View Full Version : Need Car Help ASAP
FL MISS
10-21-2006, 08:12 AM
OK, need some help on this one. My daughter has a '97 Cavalier that "died" this morning on her way to work. The wipers wouldn't work, then the radio died, then the car stalled and won't restart. The car made a clicking sound when you tried to restart it. We jumped it and brought it home (luckily she was only down the street) and it died as soon as we got it home.
I figure it's either the alternator or the voltage regulator..........how do I know the difference?
J.E.M.
10-21-2006, 08:19 AM
far as i know a voltage regulator is like a altenator turns AC volts into DC that recharges the battery. if you can turn the car back on see how many volts are coming off the battery if its less than 13-14 then the altenator is dead. a lot of equipment i work on uses voltage regulators to recharge batteries.
good luck
txlen
10-21-2006, 09:14 AM
sounds like to me either the alt took a dump or the batt has a short...
FL MISS
10-21-2006, 09:31 AM
The battery was just replaced a couple months ago. I checked the car and when you try to start it, the "clicking" is coming from the alternator.......the turbine starts to turn then locks up. Am I right to think that's what needs replacing?
Unfortunately Chevy didn't put a gauge in the car to tell the voltage......only a gas gauge and a temp gauage.
J.E.M.
10-21-2006, 09:35 AM
The battery was just replaced a couple months ago. I checked the car and when you try to start it, the "clicking" is coming from the alternator.......the turbine starts to turn then locks up. Am I right to think that's what needs replacing?
Unfortunately Chevy didn't put a gauge in the car to tell the voltage......only a gas gauge and a temp gauage.
take the altenator off and have it bench checked at a auto parts store. its cheaper than just buying a new one and end up not being the problem.
Well, a couple suggestions. First, 'new' batteries do go bad - on occaision. It's happened to me. Generally a cell shorts-goes dead, and then even if the alternator is working it (the battery) will not hold a charge.
There's a simple test you can do even without removing the alternator if you have a simple voltmeter gauge. If not you can buy one at Radioshack for like $20. It's good to have one around the house any way.
Here's what I generally do:
1. Disconnect the negative terminal
2. With the voltmeter, measure the voltage at the terminals on the battery with the car off. Should measure 12.5-13.5 volts. Even if it measures 11 or so probably just means its discharged slightly due to load of running the engine, starting etc. Dont be worried about battery yet.
3. Reconnect the negative side of the battery.
4. Start the car
5. With car at idle measure the voltage again.

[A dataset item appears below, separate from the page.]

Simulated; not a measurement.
{"property": "binding energies and charge levels of a defect pair", "host": "wurtzite GaN", "formula": "GaN", "space_group": "P6_3mc", "defect": "Si on a site of Ga next to an interstitial N", "symbol": "Si_Ga–N_i", "method": "The defects' values and the gaps are calculated by DFT, and not measured. The main ones are the hybrid HSE06's, with r²SCAN's beside them where those were obtained. The program is the DFT code, a plane-wave PAW code, at 420 eV, with one mean-value k-point in each supercell. In every functional the cell is held at r²SCAN's lattice, and the host's sites and the distances between them are r²SCAN's. At each charge r²SCAN relaxed many starts in the small cell (sites, bonds made or broken, spins and random moves), and the best of those in the main cell. HSE06 then relaxed the best few at the charges that might be stable, with further starts where a carrier might settle on one atom. Charged cells have Kumagai and Oba's correction (Phys. Rev. B 89, 195205), by our own code, with the static permittivity. Band edges are the perfect crystal's in the same functional, a hybrid's from a coarse mesh plus r²SCAN's change to a fine one, and they aren't shifted to the measured gap. As a check of the size, r²SCAN's lowest structures were relaxed again in the large cell. There is no spin–orbit coupling, dispersion term or vibrational energy. Each run's spin is collinear and fixed. Open shells with no net spin were tried only on dangling bonds in a covalent crystal, or where some moments had turned over by themselves. Holes on separate anions were mostly tried only with parallel spins, so their net spin is undecided.", "known_error": "Against 60 measured levels of pairs, most of them in Si and none a deep one in an oxide, this method's HSE06 missed by 0.09 eV on average and by at most 0.42, so close levels or spins may be in the wrong order, and 14 of the 60 came out metastable or at or beyond a band's edge. Against 18 measured binding energies HSE06 missed by 0.21 eV on average and by at most 0.74, nearly always binding too strongly. Other functionals' values weren't checked against measurements. Levels in wide-gap oxides and nitrides are probably less sure, since they move with the share of exact exchange. The large cell moved about 95% of r²SCAN's levels and bindings by 0.09 eV or less, though it tends to move a layered host's further. Searching 61 defects again, with three times the random moves, found a lower state in HSE06 for 5 of them, by 0.2 to 0.5 eV, and at 7 of 183 stable charges.", "definitions": "The two parts are nearest neighbours of their kinds of site, and an interstitial lies beside its partner or on an atom beside it. A binding energy is the separate parts' energy less the pair's, so it's positive where they attract. At a fixed charge the parts share it in the cheapest way that their counted states allow, which may leave a hole (h⁺) or an electron (e⁻) to the crystal. At a given Fermi level each has its own stable charge, and electrons come and go at that level. A neutral defect is the lowest of its neutral state and its charged ones with their carriers given to the crystal, at the band's edge or self-trapped. Each charge has the lowest sites, shape and spin that were found for it, so a level may join states on unlike sites. Levels are thermodynamic. Stable charges, structures and unlabelled values are HSE06's. A level at or just beyond an edge is of a localised state, and may lie inside the real gap, above all where HSE06's is too narrow. Another functional's values are for the same charges, from its own valence band, and may lie outside its own gap. They're left out where no such state was obtained in it, or its lowest isn't counted. A state isn't counted if a carrier has over 30% of its weight spread on the far half of the atoms, so shallow, hydrogen-like levels are missing, and such a donor or acceptor shows as charged across the gap. Nor is one in which the host breaks down at an extreme charge, by joining its anions with more holes than the parts bring or by further atoms leaving their sites, though most that have a milder charge's shape do count, as do most pairs with v_O at +2. Such states weren't searched in full. A state's energy is its cell's less the perfect cell's, with its electrons exchanged at the valence band's top and no reservoir for its atoms. Its nearest atoms are in Å from its middle. An atom's moment is the spin in its share of the cell, which can be a neighbour's dangling bond's. A small v is a vacancy.", "notes_with_values_in_HSE06_unless_they_name_another_method": [], "band_gap_eV": {"HSE06": 3.2, "r2SCAN": 2.35}, "binding_energies": {"at_fixed_charge": [{"reaction": "Si_Ga(+1) + N_i(+1) → Si_Ga–N_i(+2)", "binding_eV": {"HSE06": -0.47, "r2SCAN": -0.46, "r2SCAN_in_the_large_cell": -0.46}}, {"reaction": "Si_Ga(+1) + N_i(0) → Si_Ga–N_i(+1)", "binding_eV": {"HSE06": 0.49, "r2SCAN": 0.49, "r2SCAN_in_the_large_cell": 0.48}}, {"reaction": "Si_Ga(+1) + N_i(-1) → Si_Ga–N_i(0)", "binding_eV": {"HSE06": 1.29, "r2SCAN": 1.25, "r2SCAN_in_the_large_cell": 1.24}}], "by_fermi_level_in_HSE06": [{"fermi_level": "the valence band's top", "reaction": "Si_Ga(+1) + N_i(+3) + 2 e⁻ → Si_Ga–N_i(+2)", "binding_eV": {"HSE06": -0.83}}, {"fermi_level": "mid-gap", "reaction": "Si_Ga(+1) + N_i(+1) + e⁻ → Si_Ga–N_i(+1)", "binding_eV": {"HSE06": 0.1}}, {"fermi_level": "the conduction band's bottom", "reaction": "Si_Ga(+1) + N_i(-1) → Si_Ga–N_i(0)", "binding_eV": {"HSE06": 1.29}}], "between_neutral_defects_in_HSE06": {"binding_eV": {"HSE06": 1.89}, "with_their_carriers_in_the_crystal": ["Si_Ga(+1)"]}}, "stable_charges_in_HSE06": [2, 1, 0], "charge_transition_levels": [{"transition": "(+2/+1)", "above_valence_band_eV": {"HSE06": 1.03, "r2SCAN": 0.54, "r2SCAN_in_the_large_cell": 0.54}, "below_conduction_band_in_HSE06_eV": 2.17}, {"transition": "(+1/0)", "above_valence_band_eV": {"HSE06": 1.8, "r2SCAN": 1.28, "r2SCAN_in_the_large_cell": 1.29}, "below_conduction_band_in_HSE06_eV": 1.4}], "parts_alone": {"Si_Ga": {"stable_charges_in_HSE06": [1], "charge_transition_levels": []}, "N_i": {"stable_charges_in_HSE06": [3, 2, 1, 0, -1], "charge_transition_levels": [{"transition": "(+3/+2)", "above_valence_band_eV": {"HSE06": 0.02, "r2SCAN": -0.53, "r2SCAN_in_the_large_cell": -0.51}, "below_conduction_band_in_HSE06_eV": 3.18}, {"transition": "(+2/+1)", "above_valence_band_eV": {"HSE06": 0.33, "r2SCAN": -0.17, "r2SCAN_in_the_large_cell": -0.16}, "below_conduction_band_in_HSE06_eV": 2.86}, {"transition": "(+1/0)", "above_valence_band_eV": {"HSE06": 1.99, "r2SCAN": 1.48, "r2SCAN_in_the_large_cell": 1.48}, "below_conduction_band_in_HSE06_eV": 1.2}, {"transition": "(0/-1)", "above_valence_band_eV": {"HSE06": 2.6, "r2SCAN": 2.05, "r2SCAN_in_the_large_cell": 2.05}, "below_conduction_band_in_HSE06_eV": 0.6}]}}, "states": [{"method": "HSE06", "charge": 4, "stable_for_fermi_levels_eV": null, "net_spin_μB": 0, "structure": "One Si lies 0.98 Å from a 4-fold site of Ga, with 5 N at 1.76 to 2.10 Å and 3 Ga at 2.64 Å. One N lies 0.84 Å from a 4-fold site of N, with 1 N at 1.10 Å and 1 Si at 2.10 Å. Those two atoms are 2.10 Å apart.", "energy_eV": {"HSE06": 2763.829}, "of_which_Kumagai_Oba_correction_eV": 2.599}, {"method": "HSE06", "charge": 3, "stable_for_fermi_levels_eV": null, "net_spin_μB": 1, "structure": "One Si lies 0.51 Å from a 4-fold site of Ga, with 4 N at 1.73 to 1.81 Å. One N lies 0.77 Å from a 4-fold site of N, with 1 N at 1.16 Å and 1 Si at 1.81 Å. Those two atoms are 1.81 Å apart. Its largest moments, in μB, are 0.42 on N and 0.36 on N.", "energy_eV": {"HSE06": 2763.467}, "of_which_Kumagai_Oba_correction_eV": 1.534}, {"method": "HSE06", "charge": 2, "stable_for_fermi_levels_eV": [0.0, 1.03], "net_spin_μB": 2, "structure": "One Si lies 0.33 Å from a 4-fold site of Ga, with 4 N at 1.74 to 1.79 Å. One N lies 0.67 Å from a 4-fold site of N, with 1 N at 1.26 Å, 1 Si at 1.79 Å and 1 Ga at 2.05 Å. Those two atoms are 1.79 Å apart. Of the host's other atoms, these have drawn apart: Ga–N from 1.95 to 2.65 Å. Its largest moments, in μB, are 0.86 on N and 0.72 on N.", "energy_eV": {"HSE06": 2763.188}, "of_which_Kumagai_Oba_correction_eV": 0.707, "nearest_atoms": ["N -0.15 0.08 0.88", "Si 0.15 -0.08 -0.88", "N 0.67 -0.38 1.72", "N -1.31 0.76 -1.31", "N 1.67 0.72 -1.20", "N 0.21 -1.80 -1.20", "Ga -1.61 0.93 2.05", "Ga 0.27 -2.27 2.18"], "next_state_found": {"method": "HSE06", "higher_by_eV": {"HSE06": 0.05}, "net_spin_μB": 2, "structure": "One Si lies 0.30 Å from a 4-fold site of Ga, with 4 N at 1.74 to 1.79 Å. One N lies 0.65 Å from a 4-fold site of N, with 1 N at 1.26 Å, 1 Si at 1.79 Å and 1 Ga at 2.07 Å. Those two atoms are 1.79 Å apart. Of the host's other atoms, these have drawn apart: Ga–N from 1.95 to 2.66 Å. Its largest moments, in μB, are 0.86 on N and 0.73 on N."}}, {"method": "HSE06", "charge": 1, "stable_for_fermi_levels_eV": [1.03, 1.8], "net_spin_μB": 1, "structure": "One Si lies on a 4-fold site of Ga, with 4 N at 1.69 to 1.78 Å. One N lies 0.72 Å from a 4-fold site of N, with 1 N at 1.34 Å, 1 Si at 1.69 Å and 1 Ga at 1.94 Å. Those two atoms are 1.69 Å apart. Of the host's other atoms, these have drawn apart: Ga–N from 1.95 to 2.60 Å. Its largest moments, in μB, are 0.67 on N and 0.16 on N.", "energy_eV": {"HSE06": 2764.218}, "of_which_Kumagai_Oba_correction_eV": 0.184, "nearest_atoms": ["N 0.16 -0.09 0.82", "Si -0.16 0.09 -0.82", "N -0.72 0.42 1.70", "N 1.29 -0.75 -1.35", "N -1.70 -0.69 -1.24", "N -0.26 1.82 -1.24", "Ga 1.52 -0.88 1.96", "Ga -2.09 -0.83 2.13", "Ga -0.32 2.22 2.13"], "next_state_found": {"method": "HSE06", "higher_by_eV": {"HSE06": 0.12}, "net_spin_μB": 1, "structure": "One Si lies on a 4-fold site of Ga, with 4 N at 1.72 to 1.78 Å. One N lies 0.70 Å from a 4-fold site of N, with 1 N at 1.34 Å, 1 Si at 1.72 Å and 1 Ga at 1.94 Å. Those two atoms are 1.72 Å apart. Of the host's other atoms, these have drawn apart: Ga–N from 1.95 to 2.57 Å. Its largest moments, in μB, are 0.53 on N and 0.28 on N."}}, {"method": "HSE06", "charge": 0, "stable_for_fermi_levels_eV": [1.8, 3.2], "net_spin_μB": 0, "structure": "One Si lies on a 4-fold site of Ga, with 4 N at 1.66 to 1.80 Å. One N lies 0.77 Å from a 4-fold site of N, with 1 N at 1.43 Å, 1 Si at 1.66 Å and 1 Ga at 1.86 Å. Those two atoms are 1.66 Å apart.", "energy_eV": {"HSE06": 2766.018}, "of_which_Kumagai_Oba_correction_eV": 0, "nearest_atoms": ["N 0.19 -0.11 0.80", "Si -0.19 0.11 -0.80", "N -0.65 0.38 1.85", "N 1.27 -0.73 -1.38", "N -1.74 -0.67 -1.26", "N -0.29 1.84 -1.26", "Ga 1.47 -0.85 1.93", "Ga -0.36 2.17 2.10", "Ga -2.06 -0.77 2.10"], "next_state_found": {"method": "HSE06", "higher_by_eV": {"HSE06": 0.03}, "net_spin_μB": 0, "structure": "One Si lies on a 4-fold site of Ga, with 4 N at 1.65 to 1.80 Å. One N lies 0.77 Å from a 4-fold site of N, with 1 N at 1.43 Å, 1 Si at 1.65 Å and 1 Ga at 1.85 Å. Those two atoms are 1.65 Å apart. Of the host's other atoms, these have drawn apart: Ga–N from 1.95 to 2.81 Å."}}], "search": {"charges_tried": [-2, -1, 0, 1, 2, 3, 4], "r2SCAN_relaxations_in_the_small_cell": 453, "r2SCAN_relaxations_in_the_main_cell": 57, "HSE06_relaxations": 22}, "host_crystal": {"lattice": "relaxed in r²SCAN", "primitive_cell_Å": ["3.1830 0.0000 0.0000", "-1.5915 2.7566 0.0000", "0.0000 0.0000 5.1833"], "atoms_Å": ["Ga 0.0000 1.8377 0.0001", "Ga 1.5915 0.9189 2.5917", "N 0.0000 1.8377 1.9530", "N 1.5915 0.9189 4.5447"], "static_permittivity_in_r2SCAN_xx_yy_zz": [9.6, 9.6, 10.6], "supercells": {"small": {"atoms": 72, "nearest_image_Å": 9.9}, "main": {"atoms": 156, "nearest_image_Å": 12.6, "matrix": [[3, -1, 1], [-2, -3, 2], [1, -2, -2]], "k_point": [0.23, 0.27, 0.25]}, "large": {"atoms": 312, "nearest_image_Å": 16.4}}}, "run_times": ["search of many r²SCAN relaxations, four at a time, in the small cell, 12 runs (72 to 73 atoms): 673 to 2,165 s each on 16 vCPUs (AMD EPYC).", "r²SCAN relaxation, in the main cell, 58 runs: 49 to 443 s each on 8 vCPUs (AMD EPYC, Intel Xeon).", "HSE06 band edges, in the primitive cell (4 atoms): 11 s on 32 vCPUs (AMD EPYC).", "r²SCAN band edges, in the primitive cell, 2 runs (4 atoms): 6 to 9 s each on 32 vCPUs (AMD EPYC).", "HSE06 relaxation, in the main cell, 23 runs: 6 to 24 s each on one H100.", "r²SCAN relaxation, in the large cell: 58 s on 32 vCPUs (AMD EPYC).", "r²SCAN relaxation, in the large cell, 3 runs: 7 to 9 s each on one H100."]}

Note reading.
6. Increase rpm to about 1000-1500 rpm and again measure voltage. Here you shoud definitely see 14-14.5 volts. If not, it's probably the alternator/voltage regulator.

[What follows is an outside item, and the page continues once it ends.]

20.986", "Si 3.859 1.903 19.628", "Si 3.859 5.756 19.628", "Si 0.009 1.903 19.627", "Si 0.009 5.755 19.626", "Si 5.783 1.907 18.265", "Si 5.783 5.759 18.265", "Si 1.934 1.907 18.265", "Si 1.934 5.759 18.265", "Si 5.781 3.834 16.904", "Si 5.781 -0.015 16.902", "Si 1.932 -0.015 16.902", "Si 1.932 3.835 16.904", "Si 3.856 3.838 15.542", "Si 3.856 -0.011 15.541", "Si 0.006 -0.011 15.541", "Si 0.006 3.838 15.542", "Si 3.855 1.915 14.179", "Si 3.855 5.764 14.179", "Si 0.005 1.915 14.180", "Si 0.005 5.764 14.180", "Si 5.779 1.918 12.818", "Si 5.779 5.768 12.818", "Si 1.929 1.918 12.818", "Si 1.929 5.768 12.818", "Si 5.777 3.844 11.457", "Si 5.777 -0.006 11.457", "Si 1.928 -0.006 11.457", "Si 1.928 3.844 11.457", "Si 3.852 3.849 10.096", "Si 3.852 -0.001 10.097", "Si 0.002 -0.001 10.097", "Si 0.002 3.849 10.096", "Si 3.850 1.925 8.738", "Si 3.850 5.775 8.738", "Si 0.000 1.925 8.738", "Si 0.000 5.775 8.738", "Si 5.775 1.925 7.377", "Si 5.775 5.775 7.377", "Si 1.925 1.925 7.377", "Si 1.925 5.775 7.377", "H 5.775 0.771 6.442", "H 5.775 3.079 6.442", "H 5.775 6.929 6.442", "H 5.775 4.621 6.442", "H 1.925 3.079 6.442", "H 1.925 0.771 6.442", "H 1.925 4.621 6.442", "H 1.925 6.929 6.442", "Si 0.170 2.608 46.599", "Si 3.799 2.077 35.875", "Si 1.982 2.793 40.332", "Si 0.086 5.038 35.891", "Si 3.562 6.149 51.914", "Si 5.228 1.038 42.721", "Si 6.892 2.528 52.227", "Si 1.233 5.501 49.867", "Si 0.559 6.737 38.534", "Si 7.432 1.997 38.222", "Si 2.143 0.520 42.451", "Si 7.659 2.622 35.948", "Si 1.018 5.623 41.307", "Si 4.882 1.807 39.825", "Si 5.556 3.392 44.723", "Si 3.320 1.248 48.820", "Si 3.203 3.515 46.714", "Si 3.657 7.439 38.104", "Si 0.649 2.495 49.523", "Si 0.760 7.604 45.182", "Al 4.020 5.178 36.167", "H 6.819 6.610 52.815", "H 3.142 5.327 53.054", "H 0.042 1.942 53.266", "H 2.922 2.355 52.011", "O 1.784 4.244 40.999", "O 3.637 0.889 42.894", "O 3.687 2.512 47.887", "O 3.697 7.689 52.402", "O 5.988 2.466 38.827", "O 7.405 2.079 50.753", "O 7.333 6.482 44.891", "O 5.568 4.788 43.897", "O 7.394 0.374 38.289", "O 3.534 2.708 39.871", "O 1.216 0.548 43.770", "O 2.112 7.140 38.470", "O 7.496 5.895 50.487", "O 1.321 6.097 48.368", "O 2.007 6.906 45.935", "O 6.758 3.449 45.800", "O 3.701 0.900 36.977", "O 0.231 6.114 39.980", "O 1.404 3.891 49.845", "O 2.456 6.091 50.737", "O 4.259 1.262 50.133", "O 0.163 1.068 46.120", "O 1.771 1.354 49.299", "O 3.418 5.052 47.176", "O 0.157 5.647 37.406", "O 1.642 3.252 46.366", "O 7.654 5.383 42.487", "O 4.439 0.309 39.394", "O 5.377 2.005 52.412", "O 2.087 6.751 41.769", "O 1.620 1.627 41.395", "O 5.866 7.268 42.878", "O 5.576 1.671 41.276", "O 5.797 2.081 43.811", "O 6.939 4.140 52.375", "O 3.504 7.563 48.005", "O 4.104 3.242 45.410", "O 4.997 5.633 51.344", "O 0.978 2.615 39.065", "O 4.327 6.110 37.557", "O 3.842 3.526 36.566", "O 7.482 2.656 48.170"]}, "notes_on_the_results": {"warnings": ["The doped cell has a partly filled band. So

Be aware that on new models of cars the voltage regulator is sometimes intergral to the alternator and cannot be replaced separately. Although, on some you can because it's external (but on the alternator). It all depends. Not real sure about GM products.

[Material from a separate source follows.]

["C", 0.0, 0.3333, 0.1286], ["Si", 0.1667, 0.6667, 0.1714], ["Si", 0.3333, 0.0, 0.1714], ["Si", 0.1667, 0.1667, 0.1714], ["Si", 0.3333, 0.5, 0.1714], ["Si", 0.5, 0.8333, 0.1714], ["Si", 0.5, 0.3333, 0.1714], ["Si", 0.6667, 0.6667, 0.1714], ["Si", 0.8333, 0.0, 0.1714], ["Si", 0.6667, 0.1667, 0.1714], ["Si", 0.8333, 0.5, 0.1714], ["Si", 0.0, 0.8333, 0.1714], ["Si", 0.0, 0.3333, 0.1714], ["C", 1.0, 0.5, 0.1855], ["C", 0.1667, 0.8333, 0.1855], ["C", 0.0, 0.0, 0.1855], ["C", 0.1667, 0.3333, 0.1855], ["C", 0.3333, 0.6667, 0.1855], ["C", 0.3333, 0.1667, 0.1855], ["C", 0.5, 0.5, 0.1855], ["C", 0.6667, 0.8333, 0.1855], ["C", 0.5, 1.0, 0.1855], ["C", 0.6667, 0.3333, 0.1855], ["C", 0.8333, 0.6667, 0.1855], ["C", 0.8333, 0.1667, 0.1855], ["Si", 1.0, 0.5, 0.2285], ["Si", 0.1667, 0.8333, 0.2285], ["Si", 0.0, 0.0, 0.2285], ["Si", 0.1667, 0.3333, 0.2285], ["Si", 0.3333, 0.6667, 0.2285], ["Si", 0.3333, 0.1667, 0.2285], ["Si", 0.5, 0.5, 0.2285], ["Si", 0.6667, 0.8333, 0.2285], ["Si", 0.5, 1.0, 0.2285], ["Si", 0.6667, 0.3333, 0.2285], ["Si", 0.8333, 0.6667, 0.2285], ["Si", 0.8333, 0.1667, 0.2285], ["C", 0.1667, 0.6667, 0.2428], ["C", 0.3333, 0.0, 0.2428], ["C", 0.1667, 0.1667, 0.2428], ["C", 0.3333, 0.5, 0.2428], ["C", 0.5, 0.8333, 0.2428], ["C", 0.5, 0.3333, 0.2428], ["C", 0.6667, 0.6667, 0.2428], ["C", 0.8333, 0.0, 0.2428], ["C", 0.6667, 0.1667, 0.2428], ["C", 0.8333, 0.5, 0.2428], ["C", 0.0, 0.8333, 0.2428], ["C", 0.0, 0.3333, 0.2428], ["H", 0.1667, 0.6667, 0.2671], ["H", 0.3333, 0.0, 0.2671], ["H", 0.1667, 0.1667, 0.2671], ["H", 0.3333, 0.5, 0.2671], ["H", 0.5, 0.8333, 0.2671], ["H", 0.5, 0.3333, 0.2671], ["H", 0.6667, 0.6667, 0.2671], ["H", 0.8333, 0.0, 0.2671], ["H", 0.6667, 0.1667, 0.2671], ["H", 0.8333, 0.5, 0.2671], ["H", 0.0, 0.8333, 0.2671], ["H", 0.0, 0.3333, 0.2671], ["Zr", 0.6479, 0.0042, 0.7501], ["O", 0.1895, 0.8397, 0.962], ["Tm", 0.1966, 0.6631, 0.9297], ["O", 0.5869, 0.7802, 0.9047], ["O", 0.9818, 0.5009, 0.6571], ["O", 0.8546, 0.7986, 0.9057], ["Tm", 0.1122, 0.0565, 0.7544], ["O", 0.0484, 0.3211, 0.8454], ["O", 0.7901, 0.0124, 0.8623], ["O", 0.3892, 0.8931, 0.9097], ["O", 0.6601, 0.6798, 0.706], ["O", 0.1665, 0.0417, 0.9113], ["O", 0.6687, 0.843, 0.9624], ["O", 0.461, 0.5742, 0.8544], ["O", 0.6483, 0.5257, 0.9035], ["Zr", 0.6931, 0.1884, 0.6859], ["O", 0.7607, 0.2302, 0.8349], ["O", 0.5473, 0.0953, 0.719], ["O", 0.7028, 0.1268, 0.909], ["O", 0.3269, 0.1589, 0.659], ["Zr", 0.941, 0.7803, 0.8127], ["O", 0.514, 0.5236, 0.963], ["O", 0.185, 0.2283, 0.7188], ["O", 0.0146, 0.0266, 0.9623], ["O", 0.4883, 0.3434, 0.7141], ["Zr", 0.2474, 0.4479, 0.8667], ["O", 0.0632, 0.6371, 0.7343], ["Tm", 0.9227, 0.2018, 0.8023], ["O", 0.7094, 0.0202, 0.7946], ["O", 0.6296, 0.2686, 0.7885], ["Tm", 0.2671, 0.8383, 0.867], ["O", 0.8849, 0.414, 0.894], ["O", 0.7929, 0.7831, 0.8432], ["O", 0.095, 0.9296, 0.8469], ["O", 0.6499, 0.328, 0.9628], ["O", 0.8262, 0.6807, 0.9621], ["Zr", 0.5612, 0.0637, 0.8166], ["Zr", 0.6568, 0.6657, 0.934], ["Zr", 0.2363, 0.1128, 0.8208], ["O", 0.5347, 0.8035, 0.7435], ["O", 0.0353, 0.0791, 0.8005], ["O", 0.9668, 0.6339, 0.8365], ["O", 0.9885, 0.0078, 0.659], ["O", 0.3132, 0.1951, 0.78], ["O", 0.6695, 0.8356, 0.6571], ["O", 0.3052, 0.286, 0.8467], ["O", 0.8479, 0.1855, 0.6582], ["O", 0.8119, 0.6054, 0.7873], ["Tm", 0.3832, 0.0802, 0.9304], ["O", 0.9436, 0.9668, 0.7214], ["O", 0.1693, 0.8237, 0.6598], ["Zr", 0.6117, 0.7917, 0.8583], ["O", 0.9509, 0.4144, 0.7886], ["O", 0.2345, 0.6173, 0.8816], ["Tm", 0.5155, 0.7796, 0.6958], ["O", 0.4968, 0.4822, 0.6594], ["Zr", 0.1649, 0.2187, 0.9316], ["Tm", 0.9822, 0.1817, 0.7002], ["O", 0.3383, 0.6611, 0.6599], ["Tm", 0.1437, 0.6171, 0.6885], ["Zr", 0.591, 0.9442, 0.9314], ["Tm", 0.0213, 0.8511, 0.9381], ["Zr", 0.7914, 0.4397, 0.8116], ["Tm", 0.4765, 0.2047, 0.7523], ["O", 0.3138, 0.3818, 0.9031], ["Tm", 0.2486, 0.8283, 0.7542], ["O", 0.3535, 0.6884, 0.9618], ["O", 0.4876, 0.8728, 0.8432], ["Tm", 0.3337, 0.9838, 0.6882], ["O", 0.8148, 0.1568, 0.9634], ["O", 0.6776, 0.4444, 0.8484], ["O", 0.1123, 0.8807, 0.7832], ["O", 0.006, 0.5103, 0.9608], ["O", 0.5019, 0.0141, 0.9637], ["O", 0.0112, 0.1883, 0.9007], ["Zr", 0.3268, 0.313, 0.6863], ["O", 0.659, 0.3272, 0.6577], ["Zr", 0.9406, 0.422, 0.7425], ["Zr", 0.8294, 0.8472, 0.6872], ["O", 0.8807, 0.195, 0.7479], ["Tm", 0.8632, 0.6019, 0.8806], ["Zr", 0.4987, 0.3792, 0.874], ["Zr", 0.8635, 0.2262, 0.8745], ["O", 0.8337, 0.679, 0.66], ["O", 0.1711, 0.3256, 0.6594], ["O", 0.0649, 0.4083, 0.7106], ["O", 0.3285, 0.804, 0.7091], ["O", 0.265, 0.011, 0.7311], ["O", 0.1615, 0.3456, 0.9639], ["Tm", 0.6803, 0.4989, 0.6913], ["O", 0.724, 0.007, 0.703], ["O", 0.5178, 0.0189, 0.6589], ["O", 0.0802, 0.742, 0.9017], ["O", 0.4789, 0.2129, 0.8941], ["Tm", 0.814, 0.3269, 0.9388], ["O", 0.3739, 0.0406, 0.8346], ["Tm", 0.964, 0.9775, 0.8764], ["O", 0.7706, 0.3732, 0.714], ["O", 0.461, 0.993, 0.7745], ["O", 0.3185, 0.1856, 0.9628]]}, "structure_after_r2scan": {"lattice_angstrom": [[9.228, 5.328, 0.0], [-9.228, 5.328, 0.0], [0.0, 0.0, 44.076]], "sites_fractional": [["Si", 0.9953, 0.4968, 0.6215], ["Si", 0.1639, 0.8262, 0.623], ["Si", 0.998, 0.9993, 0.6225], ["Si", 0.1666, 0.3303, 0.6225], ["Si", 0.332, 0.6608, 0.623], ["Si", 0.3309, 0.1618, 0.6209], ["Si", 0.4998, 0.4964, 0.622], ["Si", 0.6658, 0.8312, 0.6206], ["Si", 0.5034, 0.9994, 0.6215], ["Si", 0.6647, 0.3309, 0.6201], ["Si", 0.8336, 0.6669, 0.6224], ["Si", 0.8381, 0.1671, 0.6212], ["C", 0.1661, 0.6628, 0.6079], ["C", 0.333, 0.9959, 0.6085],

If you do remove the alternator and have it bench checked as suggested, more than likely if tests bad, they'll want you buy a whole new alternator. Thats appropriate if it's an intergral regulator, but I'd ask em if it has an external regulator and if so if they stock one. It's generally a LOT cheaper to replace the regulator if you can, then buying a new/rebuilt alternator.
One other thing, and dont miss a potentially easy fix. Corrosion on terminals can be extremely problematic if the buildup is bad. Be sure the terminals are clean and free of all corrosion.